But it's not the stuff of Black Rock City that brings me back year after year. It's the promise of meeting open-hearted people and their little surprises unfettered by the past and its real world complexities. This year‚ when wearing my trademark sequin Santa suit‚ I chanced upon Paris‚ France's Mother Christmas (Each year the city holds a Santa suit gathering and votes on a Father and Mother Christmas). Decked out in a fur-trimmed Santa mini-skirt she grabbed me and gave me a kiss.
Each year I have the pleasure of entering the festival early when the city is little more than a blank canvas. Slowly‚ the ping of hammers to rebar anchors and the crunch of shovels to dirt increases‚ and scaffold towers and wood platforms emerge. By midweek Black Rock City becomes a metropolitan Salvador Dali painting. It becomes the fourth largest city in the state of Nevada with two radio stations‚ a daily newspaper‚ bars‚ night clubs‚ and restaurants. One year--with a herd of unicorn women whizzing past me on bicycles--a young man wearing a formal black tail suit‚ bow tie and top hat walked up to me and handed me a dinner invitation at his camp. The next evening I found a French restaurant complete with formally dressed wait staff‚ candlelit tables with blue tablecloths‚ a musician playing classical violin music‚ and a four course meal with crab stuffed chicken cordon bleu.

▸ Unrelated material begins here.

Simulation summary

formula; space group; case; theory; remark; AFS (sum of spin-up and spin-down) [Å⁻²]; average carrier speed at the Fermi level [×10⁵ m/s]; N(EF) [states/(eV atom)]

The most amazing dance club I entered included a crawlspace maze entrance with mirrors and false doors leading to a preschool-like ball pit. Participants then were sent down a sliding board tunnel to finally land inside a four-hundred person night club with multiple dance floors‚ a DJ‚ and flashing laser lights. When I turned around to the wall I just slid through‚ there was a large sculpture of a woman's legs spread. "So it is true‚" I mused‚ "We were born to dance!" Or in this case‚ born again.
For every crazy sight or experience at Burning Man‚ there are neighborhood pot lucks‚ and gatherings roasting marshmallows around campfires. There are family reunions and weddings. This year I had the privilege of being a wedding photographer on the playa. As indescribable an experience as Burning Man is‚ and as many thousands of ways that exist to define the festival‚ what has settled on me after all these years is this: Burning Man is an annual gathering of geniuses‚ misfits‚ artists‚ musicians‚ performers‚ freaks‚ doctors‚ lawyers‚ and weirdos who struggle their way to the harsh desert to build a place‚ which for one week‚ makes them all feel like they fit into this world. Yes‚ I feel that's it--the core of Burning Man. We find our place. We find our family.

* * *
Purple ribbons of sunrise tear the sky as we exit the city in the pick-up truck. A lone shot of modest fireworks flower-petals in the distance over what has mostly become a blank canvas desert again. My mind settles once more into the familiar gurgle of the truck's diesel engine. A sudden dust storm broom-whisks the dark horizon‚ obscuring the fireworks display and the butterchurn of my emotions as we leave. I am not feeling lost or found; old or young; broken or whole. I feel as if I am the desert‚ a completely open vessel and cracked. Ready to be filled. Ready to fill it up.